Barbara does not see the world through rose-colored glasses. “This joy is our strength, and we need strength because we are well into the twenty-first century, and we are not healed.”
Our healing comes to us from the inside out, not a word from outside, no matter how wise that word might be. We grow in God’s garden, not one of our own making. Wasn’t Joseph given a dream, and God’s word of assurance and direction spoken within his heart?
Joseph intended to divorce Mary but the angel of the Lord appeared to him in a dream and said, “Joseph, son of David, it is through the Holy Spirit that this child has been conceived in her.” Joseph awoke. He did as the angel of the Lord commanded him and took his wife into his home.

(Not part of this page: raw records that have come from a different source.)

DFT results

r2SCAN+SOC run on HfNb4 intermetallic [#12], on the lattice of TiNb4 finished: D(E) averaged from about 0.2 eV below to about 0.2 eV above EF = 1.246 states/eV per atom
GGA-PBEsol run on WTi2Al3 intermetallic [#38], +2.4% uniaxial strain along [001] finished: D(E) averaged from about 0.2 eV below to about 0.2 eV above EF = 0.699 states/eV per atom, energy difference ΔE with respect to the unstrained lattice = 3.397 meV per atom, uniaxial stress (tension positive) = 2.574 GPa
vdW-DF3-opt2 run on zirconium lead phosphide Zr2PbP [#194], -1.5% biaxial strain in the (10-10) plane, other dimensions held (remark: doubtful: the average over energy may be far from the value at the Fermi level itself, and can even change the other way) finished: D(E) averaged from about 0.2 eV below to about 0.2 eV above EF = 0.733 states/eV per atom
GGA-PBEsol run on Sc4PdCu2Ga [R-3m] finished: D(E) averaged from about 0.2 eV below to about 0.2 eV above EF = 0.745 states/eV per atom
MS0 run on ScAgCd2 intermetallic [#225] finished: D(E) averaged from about 0.2 eV below to about 0.2 eV above EF = 0.409 states/eV per atom, Fermi velocity averaged over the Fermi surface = 6.188 10⁵ m/s
r²SCAN run on ScPd6Bi intermetallic [#123] finished: D(E) averaged from about 0.2 eV below to about 0.2 eV above EF = 0.315 states/eV per atom
DFT-LDA run on In2B2N3As [P3m1] finished: D(E) averaged from about 0.2 eV below to about 0.2 eV above EF = 0.200 states/eV per atom
GGA-PBEsol run on TiS (titanium monosulfide) [#187], +0.8% biaxial strain in the (11-20) plane finished: D(E) averaged from about 0.2 eV below to about 0.2 eV above EF = 0.181 states/eV per atom, Fermi velocity averaged over the Fermi surface = 2.144 10⁵ m/s, energy difference ΔE with respect to the unstrained lattice = 1.834 meV per atom, average in-plane stress (tensile positive) = 2.612 GPa
MVS run on lanthanum nickel vanadium oxide La2NiVO6 [#148] finished: D(E) averaged from about 0.2 eV below to about 0.2 eV above EF = 0.540 states/eV per atom, DOS spin polarization near EF = -100 %, highest spin moment of any atom = 1.626 μ_B
LDA (VWN) run on Co2Pt4AuCu intermetallic [#99] finished: D(E) averaged from about 0.2 eV below to about 0.2 eV above EF = 0.919 states/eV per atom, DOS spin polarization near EF = -45.23 %, highest spin moment of any atom = 1.892 μ_B
GGA-PBEsol run on calcium gold arsenide CaAuAs [#187], +2.4% uniaxial strain along [1-100] finished: D(E) averaged from about 0.2 eV below to about 0.2 eV above EF = 0.292 states/eV per atom, Fermi velocity averaged over the Fermi surface = 4.507 10⁵ m/s, energy difference ΔE with respect to the unstrained lattice = 3.493 meV per atom, uniaxial stress (tension positive) = 2.127 GPa
GGA-PBEsol run on Co5Ni [Cmmm], +1.6% uniaxial strain along [100], other dimensions held finished: D(E) averaged from about 0.2 eV below to about 0.2 eV above EF = 1.119 states/eV per atom, DOS spin polarization near EF = -73.39 %, highest spin moment of any atom = 1.698 μ_B, energy difference ΔE with respect to the unstrained lattice = 2.730 meV per atom, uniaxial stress (tension positive) = 4.980 GPa
GGA-PBEsol run on Ir4AgGa3 intermetallic [#123] (remark: doubtful) finished: D(E) averaged from about 0.2 eV below to about 0.2 eV above EF = 0.362 states/eV per atom
r²SCAN run on UPdAl intermetallic [#189] finished: D(E) averaged from about 0.2 eV below to about 0.2 eV above EF = 1.090 states/eV per atom, DOS spin polarization near EF = 45.20 %, highest spin moment of any atom = 2.380 μ_B
r²SCAN run on niobium germanide Nb2Ge [#139] finished: D(E) averaged from about 0.2 eV below to about 0.2 eV above EF = 0.505 states/eV per atom, Fermi velocity averaged over the Fermi surface = 4.725 10⁵ m/s, Voigt–Reuss–Hill shear modulus = 89.46 GPa, Young's modulus E in the Hill approximation = 230.2 GPa, second-order elastic constant C11 = 279.3 GPa, second-order elastic constant C12 = 130.1 GPa
r2SCAN+SOC run on Mg3Zn4Si2 [P-62m] finished: D(E) averaged from about 0.2 eV below to about 0.2 eV above EF = 0.344 states/eV per atom
GGA-PBEsol run on P1 Se1 V1 [#71], +0.75% biaxial strain in the (001) plane finished: D(E) averaged from about 0.2 eV below to about 0.2 eV above EF = 0.801 states/eV per atom, DOS spin polarization near EF = 15.21 %, highest spin moment of any atom = 0.290 μ_B, energy difference ΔE with respect to the unstrained lattice = 1.415 meV per atom, average in-plane stress (tensile positive) = 2.014 GPa
GGA-PBEsol run on As1 Hg1 P1 [#24] finished: D(E) averaged from about 0.2 eV below to about 0.2 eV above EF = 0.108 states/eV per atom
HSE run on Ta5Nb4 intermetallic [#69], -2.25% uniaxial strain along [010] finished: D(E) averaged from about 0.2 eV below to about 0.2 eV above EF = 1.075 states/eV per atom, energy difference ΔE with respect to the unstrained lattice = 5.016 meV per atom, uniaxial stress (tension positive) = -3.618 GPa
HSE12s run on LaAg3Al2 intermetallic [#191] finished: D(E) averaged from about 0.2 eV below to about 0.2 eV above EF = 0.513 states/eV per atom
HSE run on calcium aluminum bromide CaAlBr6 [#225] finished: D(E) averaged from about 0.2 eV below to about 0.2 eV above EF = 0.881 states/eV per atom
MS-PBEl run on Al3 Cu2 Hf1 Ni1 Sc2 [#38], +3.6% biaxial strain in the (001) plane finished: D(E) averaged from about 0.2 eV below to about 0.2 eV above EF = 0.658 states/eV per atom
r²SCAN run on ZrMo7 intermetallic [#123] finished: D(E) averaged from about 0.2 eV below to about 0.2 eV above EF = 0.501 states/eV per atom
r²SCAN run on ScIr2Ga intermetallic [#225] finished: D(E) averaged from about 0.2 eV below to about 0.2 eV above EF = 0.095 states/eV per atom, Voigt–Reuss–Hill shear modulus = 104.0 GPa, Young's modulus E in the Hill approximation = 268.3 GPa, second-order elastic constant C11 = 331.8 GPa, second-order elastic constant C12 = 153.5 GPa, second-order elastic constant C44 = 115.3 GPa
r²SCAN run on RuAl3 intermetallic [#194], +1% biaxial strain in the (11-20) plane finished: D(E) averaged from about 0.2 eV below to about 0.2 eV above EF = 0.241 states/eV per atom, energy difference ΔE with respect to the unstrained lattice = 2.639 meV per atom, average in-plane stress (tensile positive) = 2.800 GPa
r²SCAN run on C1 Si2 Ti2 V2 [#8], at 3 GPa finished: D(E) averaged from about 0.2 eV below to about 0.2 eV above EF = 0.600 states/eV per atom
N12 run on Ir4Mn [R-3m] (remark: not the ground state) finished: D(E) averaged from about 0.2 eV below to about 0.2 eV above EF = 1.095 states/eV per atom, DOS spin polarization near EF = 1.50 %, highest spin moment of any atom = 1.001 μ_B
GGA-PBEsol run on Hf5Fe4Ga [P4/mmm] finished: D(E) averaged from about 0.2 eV below to about 0.2 eV above EF = 0.546 states/eV per atom, highest spin moment of any atom = 0.651 μ_B, magnetocrystalline anisotropy energy (positive for an easy axis) = 0.001 meV per atom, magnetocrystalline anisotropy constant K (K > 0 for an easy axis) = 0.009 MJ/m³, M_orb for the most magnetic atomic species = 0.010 μ_B, Voigt–Reuss–Hill shear modulus = 63.54 GPa
DFT-LDA run on SrCa3Cu4 intermetallic [#156], -2% uniaxial strain along [1-100] finished: D(E) averaged from about 0.2 eV below to about 0.2 eV above EF = 0.533 states/eV per atom
r²SCAN run on D03 triiron aluminide, -3.6% uniaxial strain along [111], other dimensions held finished: D(E) averaged from about 0.2 eV below to about 0.2 eV above EF = 0.799 states/eV per atom, Fermi velocity averaged over the Fermi surface = 3.327 10⁵ m/s, DOS spin polarization near EF = -56.52 %, highest spin moment of any atom = 2.608 μ_B; vs observed: unstrained Fe3Al (Fm-3m): ordered moment = 1.46 μB (for Fe, Fe II site, average)
r²SCAN run on TiAg4Cu5 intermetallic [#156] finished: D(E) averaged from about 0.2 eV below to about 0.2 eV above EF = 0.405 states/eV per atom
HISS run on Nb5W2 [R-3m], on the lattice of V5W2 finished: D(E) averaged from about 0.2 eV below to about 0.2 eV above EF = 0.607 states/eV per atom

Calculated properties

* gaseous SiF2(NiPr2), name: (diisopropylamido)difluorosilicon: binary-encounter-Bethe (BEB) theory on Hartree-Fock orbitals with an ωB97M-V threshold (remark: not checked against measurements) total electron-impact ionization cross section at 8 eV 0.0200 Å², total electron-impact ionization cross section at 10 eV 0.239 Å², total electron-impact ionization cross section at 12 eV 0.588 Å², total electron-impact ionization cross section at 15 eV 1.71 Å², total electron-impact ionization cross section at 20 eV 5.68 Å², total electron-impact ionization cross section at 30 eV 12.7 Å²
* gaseous HfCl(OEt), name: chloro(ethoxo)hafnium: binary-encounter-Bethe (BEB) theory on Hartree-Fock orbitals with an ωB97M-V threshold (remark: not checked against measurements; Hartree-Fock's electronic state may differ from DFT's; the spin-orbit correction may lower a closed shell slightly too much) total electron-impact ionization cross section at 8 eV 0.230 Å², total electron-impact ionization cross section at 10 eV 1.02 Å², total electron-impact ionization cross section at 12 eV 1.69 Å², total electron-impact ionization cross section at 15 eV 3.31 Å², total electron-impact ionization cross section at 20 eV 6.46 Å², total electron-impact ionization cross section at 30 eV 10.7 Å²
* gaseous BEt2, name: diethylboron: binary-encounter-Bethe (BEB) theory on Hartree-Fock orbitals with an ωB97M-V threshold (remark: not checked against measurements) total electron-impact ionization cross section at 8 eV 0.192 Å², total electron-impact ionization cross section at 10 eV 0.554 Å², total electron-impact ionization cross section at 12 eV 0.860 Å², total electron-impact ionization cross section at 15 eV 1.91 Å², total electron-impact ionization cross section at 20 eV 4.86 Å², total electron-impact ionization cross section at 30 eV 9.19 Å²
* gaseous Hf(NMe2)2(OEt), name: bis(dimethylamido)(ethoxo)hafnium: binary-encounter-Bethe (BEB) theory on Hartree-Fock orbitals with an ωB97M-V threshold (remark: not checked against measurements; Hartree-Fock's electronic state may differ from DFT's) total electron-impact ionization cross section at 8 eV 0.759 Å², total electron-impact ionization cross section at 10 eV 1.52 Å², total electron-impact ionization cross section at 12 eV 2.57 Å², total electron-impact ionization cross section at 15 eV 4.83 Å², total electron-impact ionization cross section at 20 eV 10.3 Å², total electron-impact ionization cross section at 30 eV 18.5 Å²
* gaseous SiMe2Ph, name: dimethyl(phenyl)silicon: binary-encounter-Bethe (BEB) theory on Hartree-Fock orbitals with an ωB97M-V threshold (remark: not checked against measurements) total electron-impact ionization cross section at 8 eV 0.294 Å², total electron-impact ionization cross section at 10 eV 0.813 Å², total electron-impact ionization cross section at 12 eV 1.81 Å², total electron-impact ionization cross section at 15 eV 3.84 Å², total electron-impact ionization cross section at 20 eV 8.48 Å², total electron-impact ionization cross section at 30 eV 15.2 Å²
* gaseous Rh(Me-amd)(C2H4), name: (N,N'-dimethylacetamidinato)(ethylene)rhodium: binary-encounter-Bethe (BEB) theory on Hartree-Fock orbitals with an ωB97M-V threshold (remark: not checked against measurements; Hartree-Fock's electronic state may differ from DFT's) total electron-impact ionization cross section at 8 eV 0.277 Å², total electron-impact ionization cross section at 10 eV 0.949 Å², total electron-impact ionization cross section at 12 eV 2.15 Å², total electron-impact ionization cross section at 15 eV 4.58 Å², total electron-impact ionization cross section at 20 eV 9.76 Å², total electron-impact ionization cross section at 30 eV 17.6 Å²
* gaseous MoCp2(OH), name: bis(cyclopentadienyl)(hydroxo)molybdenum: binary-encounter-Bethe (BEB) theory on Hartree-Fock orbitals with an ωB97M-V threshold (remark: not checked against measurements; Hartree-Fock's electronic state may differ from DFT's) total electron-impact ionization cross section at 8 eV 0.474 Å², total electron-impact ionization cross section at 10 eV 1.34 Å², total electron-impact ionization cross section at 12 eV 3.05 Å², total electron-impact ionization cross section at 15 eV 5.77 Å², total electron-impact ionization cross section at 20 eV 11.4 Å², total electron-impact ionization cross section at 30 eV 19.9 Å²
* gaseous Y(MeCp), name: (methylcyclopentadienyl)yttrium: binary-encounter-Bethe (BEB) theory on Hartree-Fock orbitals with an ωB97M-V threshold (remark: not checked against measurements; Hartree-Fock's electronic state may differ from DFT's; a ground state's spin is unsure) total electron-impact ionization cross section at 8 eV 2.70 Å², total electron-impact ionization cross section at 10 eV 4.51 Å², total electron-impact ionization cross section at 12 eV 6.28 Å², total electron-impact ionization cross section at 15 eV 8.29 Å², total electron-impact ionization cross section at 20 eV 11.7 Å², total electron-impact ionization cross section at 30 eV 16.1 Å²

{"compound": "beta-silicon nitride", "space_group": "P63/m, hexagonal", "system": "point defect S(N) (site 2 of 2), on 1 of 24 sublattice sites", "method": "GGA-PBE", "unit-cell parameter a [Å]": 7.735, "c-axis lattice parameter [Å]": 2.959, "⟨d⟩ from the doped site to its 3 NNs [Å]": 2.160, "volume change per atom [%]": 3.010}
{"compound": "cubic scandium trifluoride", "system": "point defect In(Sc), on 1 of 8 sublattice sites", "method": "GGA-PBE", "unit-cell parameter a [Å]": 4.077, "⟨d⟩ from the doped site to its 6 NNs [Å]": 2.073, "volume change per atom [%]": 1.105}
{"compound": "SnSiGe2", "space_group": "P1, triclinic", "method": "DFT-LDA", "unit-cell parameter a [Å]": 4.081, "unit-cell parameter b [Å]": 7.074, "c-axis lattice parameter [Å]": 10.77}
{"compound": "In4Se3S", "space_group": "P3m1", "system": "I substituting for Se (site 1 of 3), 1 in 12", "method": "PBE+D3(BJ)", "unit-cell parameter a [Å]": 4.024, "c-axis lattice parameter [Å]": 16.57, "⟨d⟩ from the doped site to its 3 NNs [Å]": 2.978, "volume change per atom [%]": 1.851}
{"compound": "gold", "space_group": "Im-3m, cubic", "experimental value": "Au (fcc, Fm-3m): density 19.29 g/cm³ (293 K)", "method": "GGA-PBE", "unit-cell parameter a [Å]": 3.320, "theoretical density [g/cm³]": 17.88, "average distance from each atom to its closest neighbor [Å]": 2.875, "shortest nearest-neighbor distance [Å]": 2.875}
{"compound": "Li3Ti8O16", "space_group": "P-4m2", "method": "GGA-PBEsol", "unit-cell parameter a [Å]": 5.909, "c-axis lattice parameter [Å]": 8.353}
{"compound": "Li2ZnGeO4", "space_group": "Pc", "system": "N substituting for O (site 3 of 4), 12.5% N", "method": "GGA-PBEsol", "unit-cell parameter a [Å]": 5.052, "unit-cell parameter b [Å]": 5.498, "c-axis lattice parameter [Å]": 8.158, "⟨d⟩ from the doped site to its 4 NNs [Å]": 1.980, "volume change per atom [%]": 1.459}
{"compound": "AuHf2", "space_group": "I4/mmm, tetragonal", "system": "point defect Zr(Hf), biaxial ε∥ = -0.75% on (001), doping level 1/18", "method": "GGA-PBEsol", "unit-cell parameter a [Å]": 3.185, "c-axis lattice parameter [Å]": 11.69, "⟨d⟩ from the doped site to its 12 NNs [Å]": 3.071, "volume change per atom [%]": 0.115}
{"compound": "MoZrLi2O6", "space_group": "R3, rhombohedral", "method": "GGA-PBE", "unit-cell parameter a [Å]": 5.223, "c-axis lattice parameter [Å]": 14.03}
{"compound": "β-bismuth monoiodide", "experimental value": "a = 14.353, b = 4.423, c = 10.476 Å (beta, monoclinic base-centred, single crystal, 296 K, single-crystal X-ray diffraction, on the paper's own axes)", "method": "r²SCAN+D3(BJ)", "unit-cell parameter a [Å]": 14.91, "unit-cell parameter b [Å]": 4.368, "c-axis lattice parameter [Å]": 10.69}
{"compound": "In6PAs3Sb2", "space_group": "P3m1, trigonal", "system": "point defect Hg(In) (site 1 of 6), Hg doping level: 4.17%", "method": "GGA-PBE", "unit-cell parameter a [Å]": 4.055, "c-axis lattice parameter [Å]": 21.10, "⟨d⟩ from the doped site to its 6 NNs [Å]": 2.950, "volume change per atom [%]": -0.220}
{"compound": "ReMoS2Te2", "space_group": "Imm2, orthorhombic", "method": "r2SCAN meta-GGA", "unit-cell parameter a [Å]": 7.014, "unit-cell parameter b [Å]": 7.348, "c-axis lattice parameter [Å]": 10.33}
{"compound": "ZnMgSSe", "space_group": "Pmm2, orthorhombic", "method": "GGA-PBE", "unit-cell parameter a [Å]": 4.021, "unit-cell parameter b [Å]": 4.056, "c-axis lattice parameter [Å]": 5.729}
{"compound": "Hf2TiN3", "space_group": "Immm", "method": "GGA-PBE", "unit-cell parameter a [Å]": 3.158, "unit-cell parameter b [Å]": 4.454, "c-axis lattice parameter [Å]": 9.453}
{"compound": "marcasite-type osmium diantimonide", "experimental value": "a = 5.941, b = 6.687, c = 3.211 Å (diffraction, on the paper's own axes), density 11.291 g/cm³ (loellingite)", "method": "r2SCAN meta-GGA", "unit-cell parameter a [Å]": 5.966, "unit-cell parameter b [Å]": 6.722, "c-axis lattice parameter [Å]": 3.242, "theoretical density [g/cm³]": 11.08, "average distance from each atom to its closest neighbor [Å]": 2.644, "shortest nearest-neighbor distance [Å]": 2.644}
{"compound": "Ga6SeS5", "system": "sheet", "method": "DFT-LDA", "unit-cell parameter a [Å]": 3.590, "unit-cell parameter b [Å]": 18.64, "thickness d from the bottommost to the topmost atom [Å]": 4.733}
{"compound": "Zn3S2Se", "space_group": "R3, rhombohedral", "method": "GGA-PBEsol", "unit-cell parameter a [Å]": 6.667, "c-axis lattice parameter [Å]": 18.97}
{"compound": "PbAu2P2", "space_group": "Cmcm, orthorhombic", "system": "point defect Mg(Au) (2-fold site), on 1 of 12 sublattice sites", "method": "r2SCAN meta-GGA", "unit-cell parameter a [Å]": 3.265, "unit-cell parameter b [Å]": 11.58, "c-axis lattice parameter [Å]": 11.24, "⟨d⟩ from the doped site to its 2 NNs [Å]": 2.527, "volume change per atom [%]": 0.603}
{"compound": "Fe2STe", "system": "2D form", "method": "GGA-PBE", "remark": "doubtful", "unit-cell parameter a [Å]": 3.723, "average distance from each atom to its closest neighbor [Å]": 2.245, "thickness d from the bottommost to the topmost atom [Å]": 2.749, "mean interatomic distance between tellurium and its 4 nearest neighbouring atoms [Å]": 2.483}
{"compound": "Mn2CoCuAl4", "space_group": "Pmmm", "method": "GGA-PBEsol", "unit-cell parameter a [Å]": 2.794, "unit-cell parameter b [Å]": 5.573, "c-axis lattice parameter [Å]": 6.325, "theoretical density [g/cm³]": 5.737, "average distance from each atom to its closest neighbor [Å]": 2.502, "mean interatomic distance between copper and its 12 nearest neighbouring atoms [Å]": 2.611}
{"compound": "ZnCdSSe", "space_group": "P3m1, trigonal", "system": "point defect Al(Zn), on 1 of 9 sublattice sites", "method": "GGA-PBE", "unit-cell parameter a [Å]": 4.113, "c-axis lattice parameter [Å]": 6.834, "⟨d⟩ from the doped site to its 4 NNs [Å]": 2.385, "volume change per atom [%]": 1.240}
{"compound": "Al2Sc5N7", "space_group": "C2/m, monoclinic", "method": "r2SCAN meta-GGA", "unit-cell parameter a [Å]": 10.28, "unit-cell parameter b [Å]": 3.095, "c-axis lattice parameter [Å]": 9.401, "lattice angle β of the conventional cell [deg]": 96.38}
{"compound": "In2SeS", "space_group": "P-6m2, hexagonal", "system": "point defect Ge(In) (next to 1 In and 3 Se), on 1 of 16 sublattice sites", "method": "PBE+D3(BJ)", "unit-cell parameter a [Å]": 3.941, "c-axis lattice parameter [Å]": 16.45, "⟨d⟩ from the doped site to its 4 NNs [Å]": 2.595, "volume change per atom [%]": -0.469}
{"compound": "Sn2Ir", "space_group": "Fm-3m, cubic", "experimental value": "a = 6.34 Å (cF12)", "method": "GGA-PBEsol", "unit-cell parameter a [Å]": 6.346, "theoretical density [g/cm³]": 11.16, "average distance from each atom to its closest neighbor [Å]": 2.748, "shortest nearest-neighbor distance [Å]": 2.748}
Calculated properties

formula & theory & remark & result \\
\hline
Si0.23As0.11Te0.08Se0.58 glass & r²SCAN with HSE06's shift & a learned potential made the glass; this method failed a lab check: Tauc gap, between like materials & calculated Tauc optical gap 2.015 eV \\
amorphous Si95P5 oxide & r²SCAN with HSE06's shift & a learned potential made the glass & calculated Tauc optical gap 7.590 eV; index of refraction at 633 nm 1.464 \\
Ge0.16Sb0.24Se0.6 glass & r²SCAN with HSE06's shift & a learned potential made the glass; this method failed a lab check: Tauc gap, between like materials & calculated Tauc optical gap 1.389 eV \\
Si0.45B0.3Ge0.25O1.85 glass & r²SCAN with HSE06's shift & a learned potential made the glass & calculated Tauc optical gap 6.297 eV; index of refraction at 633 nm 1.488 \\
Hf0.51Ta0.49O2.24 glass & r²SCAN with HSE06's shift & a learned potential made the glass & calculated Tauc optical gap 4.729 eV; index of refraction at 633 nm 2.135 \\
Si0.62Al0.28Mg0.1O1.76 glass & r²SCAN with HSE06's shift & a learned potential made the glass & calculated Tauc optical gap 6.382 eV; index of refraction at 633 nm 1.549 \\
Si0.53Ca0.47O1.53 glass & r²SCAN with HSE06's shift & a learned potential made the glass & calculated Tauc optical gap 6.402 eV; index of refraction at 633 nm 1.632 \\
Si0.53Al0.33Mg0.14O1.7 glass & r²SCAN with HSE06's shift & a learned potential made the glass & calculated Tauc optical gap 6.309 eV; index of refraction at 633 nm 1.566 \\
amorphous Al55Hf34Mg11 oxynitride with 5% N & r²SCAN with HSE06's shift & a learned potential made the glass & calculated Tauc optical gap 5.282 eV; index of refraction at 633 nm 1.881 \\
La0.59Hf0.41O1.71 glass & r²SCAN with HSE06's shift & a learned potential made the glass & calculated Tauc optical gap 5.249 eV; index of refraction at 633 nm 2.066 \\
amorphous Si62Li21Al17 oxide & r²SCAN with HSE06's shift & a learned potential made the glass & calculated Tauc optical gap 6.954 eV; index of refraction at 633 nm 1.505 \\
Sb0.51Se0.49 glass & r²SCAN with HSE06's shift & a learned potential made the glass; this method failed a lab check: Tauc gap, between like materials & calculated Tauc optical gap 0.863 eV \\
aluminum hafnium magnesium silicon oxynitride glass (Hf/(Al+Hf+Mg+Si) = 0.26, Mg/(Al+Hf+Mg+Si) = 0.21, Si/(Al+Hf+Mg+Si) = 0.05, N/(N+O) = 0.43) & r²SCAN with HSE06's shift & a learned potential made the glass & calculated Tauc optical gap 3.916 eV; index of refraction at 633 nm 2.001 \\
amorphous Ge31Sb23Te30Se16 & r²SCAN with HSE06's shift & a learned potential made the glass; this method failed a lab check: Tauc gap, between like materials & calculated Tauc optical gap 0.444 eV \\
Sb0.37Te0.63 glass & r²SCAN with HSE06's shift & a learned potential made the glass; this method failed a lab check: Tauc gap, between like materials & calculated Tauc optical gap 0.666 eV \\
amorphous As49Te30Se21 & r²SCAN with HSE06's shift & a learned potential made the glass; this method failed a lab check: Tauc gap, between like materials & calculated Tauc optical gap 0.965 eV \\
amorphous Ta57Si30Al13 oxide & r²SCAN with HSE06's shift & a learned potential made the glass & calculated Tauc optical gap 4.971 eV; index of refraction at 633 nm 1.819 \\
Ga0.05Ge0.26As0.17Se0.52 glass & r²SCAN with HSE06's shift & a learned potential made the glass; this method failed a lab check: Tauc gap, between like materials & calculated Tauc optical gap 1.278 eV \\
Ta0.66Nb0.2Si0.07Zr0.07O2.43 glass & r²SCAN with HSE06's shift & a learned potential made the glass & calculated Tauc optical gap 4.362 eV; index of refraction at 633 nm 2.046 \\
amorphous Ta77Sc16Hf7 oxide & r²SCAN with HSE06's shift & a learned potential made the glass & calculated Tauc optical gap 4.737 eV; index of refraction at 633 nm 2.118 \\
Ge0.26Sb0.29Te0.24Se0.21 glass & r²SCAN with HSE06's shift & a learned potential made the glass; this method failed a lab check: Tauc gap, between like materials & calculated Tauc optical gap 0.568 eV \\
amorphous La71Zr29 oxynitride with 31% N & r²SCAN with HSE06's shift & a learned potential made the glass & calculated Tauc optical gap 3.222 eV; index of refraction at 633 nm 2.326 \\
amorphous La30Zr27Ta25Al18 oxide & r²SCAN with HSE06's shift & a learned potential made the glass & calculated Tauc optical gap 5.163 eV; index of refraction at 633 nm 2.034 \\
Hf0.68La0.19Al0.07Zr0.06O1.87 glass & r²SCAN with HSE06's shift & a learned potential made the glass & calculated Tauc optical gap 5.401 eV; index of refraction at 633 nm 2.076 \\
Si0.59B0.27Li0.08P0.06O1.78 glass & r²SCAN with HSE06's shift & a learned potential made the glass & calculated Tauc optical gap 7.918 eV; index of refraction at 633 nm 1.482 \\
Ge0.67Ta0.16Ti0.1Al0.07O2.04 glass & r²SCAN with HSE06's shift & a learned potential made the glass & calculated Tauc optical gap 4.925 eV; index of refraction at 633 nm 1.778 \\
As0.27Se0.34S0.39 glass & r²SCAN with HSE06's shift & a learned potential made the glass; this method failed a lab check: Tauc gap, between like materials & calculated Tauc optical gap 1.784 eV \\
Ta0.74Ti0.26O2.37 glass & r²SCAN with HSE06's shift & a learned potential made the glass & calculated Tauc optical gap 4.408 eV; index of refraction at 633 nm 2.167 \\
silicon boron calcium oxynitride glass (B/(Si+B+Ca) = 0.25, Ca/(Si+B+Ca) = 0.15, N/(N+O) = 0.13) & r²SCAN with HSE06's shift & a learned potential made the glass & calculated Tauc optical gap 5.934 eV; index of refraction at 633 nm 1.589 \\
Al0.78B0.1Li0.07Si0.05O1.46 glass & r²SCAN with HSE06's shift & a learned potential made the glass & calculated Tauc optical gap 5.842 eV; index of refraction at 633 nm 1.637 \\
lanthanum yttrium barium silicon oxynitride glass (Y/(La+Y+Ba+Si) = 0.17, Ba/(La+Y+Ba+Si) = 0.14, Si/(La+Y+Ba+Si) = 0.14, N/(N+O) = 0.44) & r²SCAN with HSE06's shift & a learned potential made the glass & calculated Tauc optical gap 2.941 eV; index of refraction at 633 nm 2.290 \\
amorphous Ge47S53 & r²SCAN with HSE06's shift & a learned potential made the glass; this method failed a lab check: Tauc gap, between like materials & calculated Tauc optical gap 1.126 eV \\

When we experience this direction from God, the life we live could not be more exciting. But we don’t need verbal or even mystic communications, just a sense of Presence. Often we sit, wait, “be still and know that God is God.” Or, as Barbara experiences regularly in her black church, God’s presence pours out through dance and song and holy abandon. With no regard for our desire for comfort or security, this joy appears “when you least expect it, when the burden is greatest, when the hope is gone, after bullets fly.”
We live through season after season of “unhealing.” But, Barbara says, “We are on a pilgrimage toward the center of our hearts. It is in this place of prayerful repose that joy unspeakable erupts.”